A big thank you to everyone who attended the inaugural Listowel International Storytelling & Folklore Festival which took place from September 6th to 8th at Kerry Writers’ Museum. The festival featured storytellers from Scotland, the USA and Ireland. Visitors were provided with a packed programme of events including children’s performances, adult sessions, walks, talks and tours. As part of our inaugural festival we remembered the great Kerry writer Maurice Walsh, on the 140th anniversary of his birth. To many, including Ernest Hemingway, he was the greatest storyteller of his time.
The 2020 Listowel International Storytelling & Folklore Festival will take place from September 4th to 6th.
Storytelling is as old as humanity itself. In fact, it’s the oldest form of entertainment, well before the written word and well before radio or television. It dates to the times of tribes gathering around the fire to listen to heroic tales and legends. The word seanchaí means a bearer of “old lore” (seanchas). In the ancient Celtic culture, the history and laws of the people were not written down but memorised in long lyric poems which were recited by bards (filí) in a tradition echoed by the seanchaithe. Because of their role as custodians of an indigenous oral tradition, the seanchaithe are widely acknowledged to have inherited – although informally – the function of the filí of pre-Christian Ireland.
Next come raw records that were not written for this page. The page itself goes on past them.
Relaxed structures from a DFT study of Fe on Si's site at the Frank partial of interstitial type in Si (Fd-3m)

They can include metastable forms and reference structures, such as a clean host or a free molecule. Learned potentials proposed many of the starting structures, and made any amorphous part.

The defect in the dipole's cell (FeSi623, charge -2, net moment 2 μB), relaxed in r2SCAN:
624
Lattice="20.0514 -20.3168 -0.0005 20.2121 20.3168 -0.0013 0 0 15.3992" pbc="T T T"
Si 25.351 -12.399 0.017
Si 18.641 -9.757 0.017
Si 14.11 -9.147 0.005
Si 20.892 -9.012 0.034
Si 14.137 -6.757 0.041
Si 25.577 6.786 0.033
Si 18.806 9.02 0.034
Si 25.591 9.177 -0.002
Si 21.055 9.768 0.013
Si 14.332 12.401 0.022
Si 25.368 -10.057 0.051
Si 27.653 -9.531 0.092
Si 27.649 -7.152 0.104
Si 20.928 -6.66 0.069
Si 29.908 -6.563 0.117
Si 23.209 -5.977 0.086
Si 16.372 -5.889 0.063
Si 23.272 -3.602 0.117
Si 16.395 -3.51 0.111
Si 25.562 -2.903 0.129
Si 11.808 -2.805 0.117
Si 18.675 -2.734 0.116
Si 25.803 -0.502 0.127
Si 21.064 2.747 0.111
Si 27.973 2.826 0.069
Si 23.345 3.52 0.096
Si 16.463 3.604 0.129
Si 23.347 5.903 0.053
Si 16.504 5.98 0.092
Si 9.777 6.556 0.126
Si 18.784 6.668 0.069
Si 12.042 7.138 0.112
Si 12.038 9.519 0.095
Si 14.322 10.056 0.055
Si 29.92 -4.169 0.163
Si 18.742 -0.363 0.179
Si 21.026 0.373 0.17
Si 14.175 2.896 0.16
Si 9.757 4.161 0.173
Si 14.187 0.477 0.274
Si 11.924 -0.292 0.424
Fe 28.124 0.36 0.414
Si 8.294 -1.338 1.474
Si 6.005 -1.137 1.601
Si 33.666 1.157 1.649
Si 31.388 1.408 1.59
Si 35.784 -1.937 1.748
Si 33.662 -1.109 1.673
Si 5.944 1.124 1.657
Si 3.833 1.952 1.745
Si 37.786 1.98 1.747
Si 22.07 18.349 1.738
Si 19.723 -19.146 1.76
Si 17.543 -15.993 1.846
Si 6.394 -4.767 1.841
Si 8.512 -3.633 1.841
Si 22.129 16.007 1.837
Si 19.92 19.158 1.76
Si 24.11 -16.065 1.872
Si 19.74 -15.205 1.86
Si 26.438 -13.256 1.941
Si 13.07 -13.187 1.877
Si 19.742 -12.873 1.9
Si 15.253 -12.218 1.895
Si 21.979 -12.148 1.919
Si 15.266 -9.86 1.928
Si 10.804 -9.56 1.895
Si 17.497 -9.01 1.946
Si 10.865 -7.186 1.889
Si 33.317 -4.73 1.906
Si 35.612 -4.242 1.876
Si 31.17 3.705 1.854
Si 6.356 4.735 1.898
Si 33.294 4.805 1.853
Si 28.836 7.228 1.891
Si 22.206 9.027 1.939
Si 28.891 9.599 1.895
Si 24.434 9.888 1.92
Si 17.706 12.155 1.919
Si 24.441 12.246 1.886
Si 19.942 12.883 1.897
Si 26.626 13.223 1.866
Si 13.246 13.26 1.946
Si 19.933 15.215 1.857
Si 28.739 -10.447 2.022
Si 22.006 -9.812 1.957
Si 24.283 -9.187 1.978
Si 30.996 -7.499 2.029
Si 24.313 -6.825 2.009
Si 17.525 -6.647 1.983
Si 26.594 -6.207 2.033
Si 12.98 -6.017 1.97
Si 19.79 -5.876 1.997
Si 12.979 -3.585 2.032
Si 19.838 -3.51 2.033
Si 22.134 -2.785 2.039
Si 15.239 -2.728 2.043
Si 24.568 0.334 2.048
Si 24.535 2.739 2.008
Si 19.904 3.526 2.03
Si 26.781 3.621 1.976
Si 19.93 5.891 1.995
Si 26.729 6.047 1.967
Si 13.111 6.205 2.04
Si 22.193 6.663 1.973
Si 15.392 6.826 2.013
Si 8.692 7.491 2.035
Si 15.413 9.19 1.981
Si 17.689 9.818 1.956
Si 10.954 10.439 2.022
Si 26.65 -3.803 2.058
Si 22.243 -0.409 2.06
Si 17.593 0.424 2.108
Si 17.614 2.8 2.054
Si 10.794 3.153 2.132
Si 13.075 3.798 2.075
Si 28.93 -3.172 2.154
Si 15.323 -0.335 2.169
Si 28.913 -0.751 2.402
Si 10.877 0.717 2.426
Si 8.821 -0.068 3.337
Si 30.88 0.061 3.423
Si 5.025 -1.927 3.549
Si 32.56 -1.581 3.647
Si 7.143 1.594 3.579
Si 34.646 1.945 3.592
Si 20.74 -18.345 3.691
Si 2.867 -1.16 3.653
Si 36.807 -1.143 3.673
Si 2.828 1.153 3.67
Si 36.796 1.172 3.672
Si 18.899 18.356 3.686
Si 20.818 -16.002 3.781
Si 23.037 -15.267 3.8
Si 16.452 -15.223 3.778
Si 23.071 -12.953 3.841
Si 16.418 -12.9 3.815
Si 18.633 -12.097 3.83
Si 11.95 -10.22 3.822
Si 9.714 -6.533 3.804
Si 5.187 -4.216 3.757
Si 9.738 -4.146 3.79
Si 32.249 -3.871 3.836
Si 7.441 3.878 3.819
Si 29.951 4.187 3.802
Si 34.495 4.238 3.768
Si 29.978 6.572 3.812
Si 32.109 7.735 3.805
Si 27.744 10.254 3.819
Si 21.057 12.111 3.825
Si 27.796 12.616 3.798
Si 23.271 12.92 3.807
Si 16.613 12.959 3.841
Si 23.228 15.242 3.768
Si 16.638 15.275 3.802
Si 18.855 16.012 3.779
Si 25.352 -12.398 3.867
Si 25.371 -10.055 3.901
Si 18.643 -9.755 3.867
Si 27.656 -9.527 3.944
Si 14.108 -9.151 3.856
Si 20.894 -9.009 3.884
Si 14.137 -6.759 3.892
Si 20.927 -6.657 3.92
Si 23.207 -5.971 3.935
Si 16.373 -5.889 3.911
Si 27.904 2.817 3.938
Si 23.351 3.514 3.926
Si 23.346 5.9 3.898
Si 16.503 5.98 3.94
Si 18.784 6.668 3.916
Si 25.571 6.79 3.882
Si 18.805 9.02 3.883
Si 25.588 9.181 3.851
Si 12.039 9.52 3.944
Si 21.055 9.769 3.861
Si 14.323 10.054 3.904
Si 14.334 12.398 3.87
Si 27.659 -7.146 3.955
Si 29.928 -6.579 3.981
Si 29.942 -4.192 4.029
Si 23.265 -3.594 3.967
Si 16.397 -3.509 3.958
Si 25.552 -2.886 3.985
Si 11.807 -2.805 3.967
Si 18.679 -2.733 3.96
Si 18.76 -0.362 4.009
Si 21.055 0.372 3.984
Si 21.069 2.746 3.951
Si 14.175 2.895 4.008
Si 16.463 3.604 3.976
Si 9.756 4.16 4.022
Si 9.777 6.556 3.976
Si 12.042 7.138 3.962
Si 25.582 -0.462 4.072
Si 14.185 0.476 4.12
Si 27.85 0.283 4.239
Si 11.923 -0.293 4.272
Si 8.288 -1.338 5.325
Si 31.397 1.35 5.38
Si 5.999 -1.136 5.454
Si 5.938 1.125 5.51
Si 33.679 1.152 5.501
Si 19.731 -19.147 5.618
Si 35.852 -1.947 5.622
Si 33.751 -1.11 5.571
Si 3.824 1.951 5.599
Si 37.798 1.98 5.609
Si 22.067 18.35 5.587
Si 19.916 19.158 5.611
Si 24.108 -16.066 5.722
Si 17.546 -15.993 5.698
Si 19.743 -15.205 5.712
Si 13.066 -13.199 5.726
Si 15.25 -12.224 5.744
Si 10.802 -9.562 5.745
Si 10.865 -7.188 5.739
Si 6.392 -4.765 5.693
Si 35.625 -4.248 5.73
Si 8.511 -3.632 5.692
Si 31.179 3.654 5.697
Si 6.355 4.735 5.747
Si 33.293 4.79 5.703
Si 28.829 7.221 5.743
Si 28.889 9.594 5.744
Si 24.439 12.249 5.737
Si 19.942 12.883 5.747
Si 26.624 13.225 5.718
Si 19.934 15.216 5.708
Si 22.129 16.009 5.687
Si 26.437 -13.257 5.791
Si 19.744 -12.872 5.751
Si 21.981 -12.147 5.769
Si 15.263 -9.865 5.778
Si 22.006 -9.811 5.806
Si 24.283 -9.186 5.827
Si 17.494 -9.014 5.795
Si 17.519 -6.651 5.833
Si 12.98 -6.017 5.82
Si 19.783 -5.88 5.847
Si 33.331 -4.735 5.756
Si 19.928 5.89 5.842
Si 26.722 6.037 5.809
Si 22.19 6.662 5.819
Si 22.205 9.027 5.788
Si 15.414 9.188 5.83
Si 17.69 9.818 5.806
Si 24.431 9.891 5.771
Si 17.707 12.154 5.769
Si 13.254 13.255 5.799
Si 28.74 -10.448 5.872
Si 31.005 -7.51 5.888
Si 24.311 -6.822 5.858
Si 26.592 -6.205 5.88
Si 26.633 -3.796 5.908
Si 12.98 -3.585 5.881
Si 19.824 -3.516 5.883
Si 22.113 -2.789 5.892
Si 15.239 -2.728 5.89
Si 22.153 -0.412 5.939
Si 17.597 0.423 5.943
Si 24.483 2.741 5.873
Si 17.613 2.799 5.9
Si 19.902 3.525 5.873
Si 26.738 3.598 5.857
Si 13.076 3.797 5.924
Si 13.113 6.203 5.889
Si 15.394 6.824 5.863
Si 8.692 7.49 5.885
Si 10.958 10.431 5.877
Si 28.91 -3.151 5.972
Si 15.326 -0.335 6.01
Si 24.421 0.344 5.965
Si 10.795 3.153 5.981
Si 28.823 -0.707 6.269
Si 10.88 0.716 6.274
Si 8.824 -0.067 7.184
Si 30.852 0.077 7.236
Si 5.016 -1.925 7.402
Si 7.146 1.594 7.426
Si 34.638 1.944 7.45
Si 32.528 -1.583 7.476
Si 2.855 -1.161 7.51
Si 36.836 -1.141 7.549
Si 2.821 1.152 7.528
Si 36.791 1.173 7.528
Si 20.731 -18.347 7.555
Si 20.817 -16.004 7.634
Si 16.452 -15.225 7.63
Si 5.184 -4.214 7.608
Si 9.74 -4.147 7.638
Si 29.955 4.169 7.643
Si 34.494 4.237 7.622
Si 27.797 12.614 7.646
Si 23.226 15.246 7.619
Si 18.858 16.011 7.632
Si 18.92 18.355 7.553
Si 23.036 -15.268 7.65
Si 23.07 -12.954 7.691
Si 16.417 -12.902 7.665
Si 25.351 -12.398 7.716
Si 18.632 -12.098 7.679
Si 11.948 -10.224 7.67
Si 25.37 -10.055 7.75
Si 18.641 -9.757 7.717
Si 14.105 -9.154 7.705
Si 20.891 -9.012 7.734
Si 14.134 -6.762 7.741
Si 9.714 -6.534 7.653
Si 32.247 -3.875 7.677
Si 7.441 3.878 7.668
Si 29.978 6.559 7.655
Si 25.565 6.783 7.729
Si 32.106 7.729 7.652
Si 18.805 9.019 7.733
Si 25.588 9.176 7.696
Si 21.054 9.767 7.711
Si 27.743 10.252 7.668
Si 21.055 12.111 7.676
Si 14.339 12.396 7.723
Si 23.267 12.924 7.657
Si 16.618 12.957 7.695
Si 16.643 15.271 7.657
Si 27.656 -9.528 7.792
Si 27.655 -7.146 7.803
Si 20.922 -6.661 7.769
Si 29.919 -6.565 7.82
Si 23.201 -5.975 7.785
Si 16.368 -5.892 7.761
Si 23.248 -3.599 7.818
Si 16.39 -3.513 7.809
Si 25.533 -2.891 7.838
Si 11.809 -2.805 7.816
Si 18.667 -2.737 7.812
Si 21.045 2.747 7.806
Si 27.89 2.823 7.805
Si 23.32 3.526 7.789
Si 16.466 3.603 7.826
Si 23.334 5.906 7.751
Si 16.504 5.979 7.79
Si 9.778 6.554 7.825
Si 18.784 6.667 7.767
Si 12.044 7.133 7.812
Si 12.043 9.512 7.796
Si 14.326 10.052 7.755
Si 29.934 -4.167 7.862
Si 25.524 -0.468 7.933
Si 18.719 -0.365 7.867
Si 20.989 0.375 7.85
Si 14.177 2.895 7.858
Si 9.757 4.159 7.872
Si 14.193 0.476 7.968
Si 11.929 -0.292 8.12
Si 27.78 0.303 8.108
Si 8.293 -1.338 9.171
Si 31.357 1.347 9.231
Si 6.004 -1.136 9.3
Si 33.644 1.151 9.349
Si 33.708 -1.111 9.417
Si 5.946 1.125 9.358
Si 3.834 1.952 9.447
Si 19.708 -19.147 9.48
Si 6.393 -4.765 9.54
Si 8.513 -3.632 9.54
Si 35.819 -1.942 9.47
Si 37.766 1.976 9.479
Si 31.171 3.652 9.55
Si 22.128 16.009 9.541
Si 22.062 18.351 9.452
Si 19.909 19.158 9.485
Si 24.11 -16.065 9.572
Si 17.541 -15.996 9.552
Si 19.739 -15.207 9.563
Si 26.438 -13.257 9.64
Si 13.063 -13.201 9.575
Si 19.741 -12.875 9.601
Si 15.247 -12.226 9.593
Si 21.977 -12.15 9.619
Si 15.261 -9.867 9.627
Si 10.801 -9.563 9.593
Si 17.491 -9.016 9.645
Si 10.865 -7.189 9.587
Si 33.326 -4.734 9.605
Si 35.62 -4.246 9.578
Si 6.356 4.735 9.597
Si 33.289 4.787 9.554
Si 28.83 7.213 9.589
Si 22.203 9.028 9.639
Si 28.891 9.588 9.59
Si 24.429 9.892 9.615
Si 17.707 12.154 9.624
Si 24.439 12.25 9.582
Si 19.942 12.883 9.6
Si 26.624 13.226 9.564
Si 13.251 13.256 9.646
Si 19.933 15.216 9.562
Si 28.74 -10.45 9.719
Si 22.003 -9.814 9.656
Si 24.28 -9.19 9.676
Si 31.002 -7.508 9.726
Si 24.305 -6.827 9.707
Si 17.516 -6.654 9.683
Si 26.585 -6.213 9.729
Si 12.979 -6.018 9.669
Si 19.778 -5.884 9.697
Si 12.979 -3.585 9.731
Si 19.815 -3.52 9.734
Si 22.101 -2.794 9.745
Si 15.238 -2.728 9.742
Si 24.464 2.744 9.723
Si 19.898 3.527 9.734
Si 26.718 3.61 9.713
Si 19.925 5.891 9.696
Si 26.714 6.044 9.659
Si 13.113 6.202 9.74
Si 22.187 6.664 9.676
Si 15.394 6.824 9.714
Si 8.693 7.489 9.734
Si 15.414 9.188 9.683
Si 17.69 9.817 9.658
Si 10.957 10.432 9.72
Si 26.619 -3.806 9.755
Si 28.895 -3.161 9.815
Si 22.109 -0.417 9.784
Si 24.359 0.346 9.807
Si 17.588 0.424 9.81
Si 17.609 2.799 9.756
Si 10.796 3.153 9.831
Si 13.077 3.796 9.775
Si 15.321 -0.335 9.869
Si 28.803 -0.72 10.099
Si 10.883 0.716 10.123
Si 8.826 -0.069 11.033
Si 30.807 0.08 11.1
Si 5.029 -1.928 11.25
Si 32.491 -1.579 11.333
Si 7.15 1.594 11.277
Si 34.558 1.926 11.332
Si 20.744 -18.346 11.396
Si 2.873 -1.16 11.358
Si 36.774 -1.144 11.419
Si 2.832 1.153 11.372
Si 36.731 1.171 11.393
Si 18.874 18.359 11.414
Si 20.819 -16.003 11.483
Si 23.037 -15.268 11.5
Si 16.442 -15.231 11.48
Si 23.07 -12.954 11.54
Si 16.411 -12.907 11.515
Si 18.627 -12.102 11.529
Si 11.948 -10.223 11.518
Si 9.714 -6.533 11.5
Si 5.188 -4.217 11.457
Si 9.74 -4.146 11.487
Si 32.237 -3.876 11.524
Si 7.443 3.878 11.518
Si 29.949 4.164 11.495
Si 34.482 4.228 11.476
Si 29.979 6.556 11.505
Si 32.104 7.731 11.5
Si 25.585 9.185 11.541
Si 27.743 10.254 11.512
Si 21.057 12.11 11.526
Si 27.797 12.616 11.492
Si 23.271 12.919 11.507
Si 16.611 12.961 11.546
Si 23.229 15.242 11.469
Si 16.634 15.277 11.51
Si 18.85 16.013 11.484
Si 25.351 -12.4 11.565
Si 25.368 -10.059 11.599
Si 18.638 -9.761 11.566
Si 27.654 -9.535 11.639
Si 14.105 -9.153 11.554
Si 20.888 -9.016 11.584
Si 27.653 -7.157 11.648
Si 14.135 -6.761 11.591
Si 20.918 -6.665 11.619
Si 23.196 -5.982 11.634
Si 16.369 -5.892 11.612
Si 23.339 5.905 11.604
Si 16.504 5.979 11.642
Si 18.784 6.667 11.62
Si 25.563 6.798 11.577
Si 18.806 9.019 11.585
Si 12.039 9.519 11.645
Si 21.055 9.768 11.563
Si 14.323 10.056 11.606
Si 14.332 12.401 11.576
Si 29.917 -6.581 11.66
Si 29.928 -4.192 11.693
Si 23.241 -3.607 11.667
Si 16.392 -3.512 11.661
Si 25.524 -2.904 11.686
Si 11.808 -2.805 11.666
Si 18.671 -2.736 11.667
Si 25.455 -0.482 11.747
Si 18.731 -0.364 11.729
Si 21.009 0.374 11.724
Si 21.054 2.747 11.663
Si 27.865 2.835 11.654
Si 14.175 2.895 11.71
Si 23.333 3.522 11.657
Si 16.463 3.604 11.679
Si 9.758 4.16 11.721
Si 9.778 6.556 11.675
Si 12.043 7.138 11.661
Si 14.188 0.476 11.823
Si 27.68 0.306 11.879
Si 11.926 -0.292 11.973
Si 8.297 -1.338 13.022
Si 6.008 -1.137 13.151
Si 5.947 1.124 13.208
Si 33.53 1.145 13.235
Si 31.213 1.295 13.172
Si 19.722 -19.148 13.314
Si 35.734 -1.927 13.345
Si 33.593 -1.113 13.324
Si 3.836 1.952 13.295
Si 37.784 1.978 13.303
Si 22.071 18.348 13.29
Si 19.921 19.157 13.316
Si 24.111 -16.065 13.422
Si 17.542 -15.995 13.398
Si 19.739 -15.206 13.411
Si 13.058 -13.204 13.423
Si 19.741 -12.874 13.45
Si 15.243 -12.227 13.442
Si 10.803 -9.56 13.441
Si 10.864 -7.186 13.435
Si 6.395 -4.768 13.391
Si 35.606 -4.239 13.43
Si 8.514 -3.633 13.39
Si 31.148 3.638 13.411
Si 6.357 4.735 13.447
Si 33.271 4.782 13.398
Si 28.834 7.226 13.435
Si 28.89 9.597 13.435
Si 24.442 12.246 13.435
Si 19.942 12.883 13.448
Si 26.627 13.223 13.415
Si 19.933 15.215 13.409
Si 22.129 16.006 13.388
Si 26.438 -13.257 13.49
Si 21.978 -12.149 13.468
Si 15.261 -9.867 13.476
Si 22.003 -9.814 13.506
Si 24.28 -9.192 13.526
Si 17.492 -9.015 13.495
Si 17.519 -6.652 13.533
Si 12.98 -6.017 13.519
Si 19.783 -5.881 13.549
Si 33.313 -4.725 13.461
Si 19.929 5.891 13.547
Si 26.719 6.058 13.496
Si 22.191 6.665 13.527
Si 22.206 9.028 13.49
Si 15.413 9.189 13.532
Si 17.689 9.818 13.507
Si 24.434 9.888 13.47
Si 17.706 12.155 13.471
Si 13.242 13.263 13.5
Si 28.738 -10.449 13.571
Si 30.994 -7.503 13.582
Si 24.306 -6.829 13.555
Si 26.589 -6.225 13.573
Si 26.629 -3.823 13.599
Si 12.979 -3.584 13.582
Si 19.826 -3.516 13.586
Si 28.916 -3.163 13.63
Si 22.117 -2.791 13.601
Si 15.238 -2.728 13.593
Si 24.508 2.738 13.581
Si 17.611 2.8 13.607
Si 19.901 3.526 13.586
Si 26.754 3.64 13.589
Si 13.076 3.798 13.626
Si 13.112 6.205 13.59
Si 15.393 6.825 13.564
Si 8.692 7.49 13.584
Si 10.954 10.437 13.572
Si 22.168 -0.412 13.654
Si 15.322 -0.335 13.721
Si 24.449 0.331 13.705
Si 17.591 0.424 13.663
Si 10.795 3.154 13.682
Si 28.492 -0.753 13.894
Si 10.881 0.717 13.975
Si 8.826 -0.068 14.885
Si 5.027 -1.928 15.098
Si 30.501 0.146 15.127
Si 7.149 1.594 15.127
Si 34.609 1.944 15.128
Si 20.742 -18.345 15.24
Si 32.304 -1.539 15.221
Si 2.87 -1.161 15.203
Si 36.809 -1.141 15.234
Si 2.83 1.153 15.219
Si 36.767 1.173 15.213
Si 18.899 18.355 15.241
Si 20.819 -16.003 15.331
Si 23.037 -15.267 15.349
Si 16.444 -15.225 15.326
Si 5.188 -4.217 15.306
Si 9.739 -4.147 15.338
Si 29.945 4.233 15.345
Si 34.483 4.238 15.314
Si 27.798 12.613 15.345
Si 23.229 15.242 15.318
Si 18.851 16.012 15.329
Si 23.07 -12.954 15.39
Si 16.414 -12.902 15.363
Si 18.629 -12.098 15.378
Si 11.952 -10.211 15.369
Si 9.715 -6.534 15.352
Si 32.228 -3.86 15.385
Si 7.442 3.879 15.369
Si 29.995 6.596 15.355
Si 32.116 7.749 15.352
Si 27.747 10.251 15.365
Si 21.057 12.11 15.375
Si 23.271 12.919 15.357
Si 16.612 12.961 15.392
Si 16.633 15.276 15.354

Born in Sliabh Luachra, Co. Kerry in 1914, Eamon Kelly is considered Ireland’s greatest Seanchaí. Whilst teaching in Listowel, Eamon co-founded the Listowel Drama Group with Bryan MacMahon in 1944, where he developed his love for acting.
I only know what I heard, I only heard what was said and a lot of what was said was made up to pass the night away! So put a sod on the fire, give an apple to the child and pour a drink for the storyteller.